The Impact of Exclusionary Legislation on the Housing Experiences of Blacks and People of Colour in Berlin from Ukraine
The Impact of Exclusionary Legislation on the Housing Experiences of Blacks and People of Colour in Berlin from Ukraine
Friday, 11 July 2025: 00:00
Location: ASJE016 (Annex of the Faculty of Legal, Economic, and Social Sciences)
Oral Presentation
Drawing on 26 interviews and ethnography among third-country nationals from Ukraine in Berlin, this study demonstrates how exclusionary social policies in Germany have impacted on the everyday realities of black and people of colour, that is, third-country nationals fleeing the war in Ukraine. While there has been much discussion of exclusionary social policies, border regimes and discriminatory actions in scholarship regarding refugees and asylum-seekers from working-class backgrounds, there has been only limited discussion of the impact of discriminatory policies on skilled and middle-class refugees and migrants who have been displaced and who have come to settle in metropolitan regions in the Global North. This study examines that the experiences of formally educated third-country nationals who were denied temporary protection and encountered several challenges and obstacles regarding housing and accommodation in Berlin.

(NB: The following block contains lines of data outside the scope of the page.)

| Compound | Eg (eV) |
|---|---|
| Ga0.6In0.4Sb | 0.4 |
| Ga2SnTa5 | 0 |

Measured properties

- ZrB2 (298 K): formation enthalpy (lab-measured) -76.7 kcal/mol
- Zr(OH)4(H2O)2 (298 K): formation enthalpy (lab-measured) -554.2 kcal/mol
- HBO2 (I, 298.15 K): formation enthalpy (lab-measured) -192.3 kcal/mol
- SrWO4 (298 K): formation enthalpy (lab-measured) -398.3 kcal/mol
- Zn(OH)2 (crystalline state marked uncertain, 298 K): formation enthalpy (lab-measured) -153.5 kcal/mol
- Ga2O3 (298 K): formation enthalpy (lab-measured) -260.3 kcal/mol
- Ta2O5 (298 K): formation enthalpy (lab-measured) -488.8 kcal/mol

Experimental results

InP (at 633 nm) was studied experimentally, and its extinction coefficient equals 0.31.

Experimental results

Task: give the experimental result for I (average over axes, 200 K).
Answer: linear thermal expansion coefficient 71 10⁻⁶/K

Q: What linear thermal expansion coefficient has been measured for ThN (Fm-3m, rock salt)?
A: 7.38 10⁻⁶/K.

Task: give the experimental result for SiC (made by CVD, 273 to 1273 K).
Answer: linear thermal expansion coefficient 4.8 10⁻⁶/K

Task: give the experimental result for ZrSiO4 (zircon, in the basal plane).
Answer: linear thermal expansion coefficient 3.7 10⁻⁶/K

Ba₂Mn₂Sb₂O is a semiconductor. Its band gap is 0.59 eV.

Sr3.00N0.97O0.050Bi1.060 has a 0.89 eV band gap.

| formula | hyperfine field [T], measured |
|---|---|
| SrFe12O19 (P63/mmc, powder, M-type hexaferrite, maximum hyperfine field in fitted spectrum, for Fe, 293 K) | 52 |
| Fe3Ga (Fm-3m, DO3, A site, extrapolated to 0 K, for Fe, 0 K) | 23 |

Bandgap
- RbCuZrS3: 1.44 eV
- RbPb2Nb3O10: 2.6 eV
- Re2Y: 0 eV
- ReSi1.75: 0.15 eV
Co(IO3)2 (298 K) by measurement -> density 4.931 g/cm³
Ba7Sn3S13 (orthorhombic, calculated from X-ray cell) by measurement -> density 4.336 g/cm³
Pd77.5Cu6Si17 (amorphous) by measurement -> density 10.4 g/cm³
Al2O3 (R-3c, sapphire, whiskers) by measurement -> density 3.96 g/cm³
ZnCO3 (R-3c, smithsonite, printed as specific gravity) by measurement -> density 4.43 g/cm³
NiZr2 (293 K) by measurement -> density 7.234 g/cm³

In this study, I show that, although third-country nationals from the Global South who entered Europe from Ukraine were not illegalized or made deportable, but because they were denied temporary protection, they ended up in precarious situations in Berlin, as they were barred from finding housing in the formal sector, and several of them were rendered homeless. Consequently, as this study will also show, several blacks and people of colour from Ukraine ended up in a similarly precarious position as deportable and illegalized refugees and thus needed to network within civil society in order to find accommodation that racialized refugees in Berlin had been using for almost a decade. Data is drawn in two phases. I first interviewed 14 refugees during April and May 2022 at the Tubman network. A year later, in May 2023, I contacted some of the refugees and interviewed them in order to gain further insights into their situations. Accordingly, I interviewed twelve more individuals, six of whom were women, the remaining six men.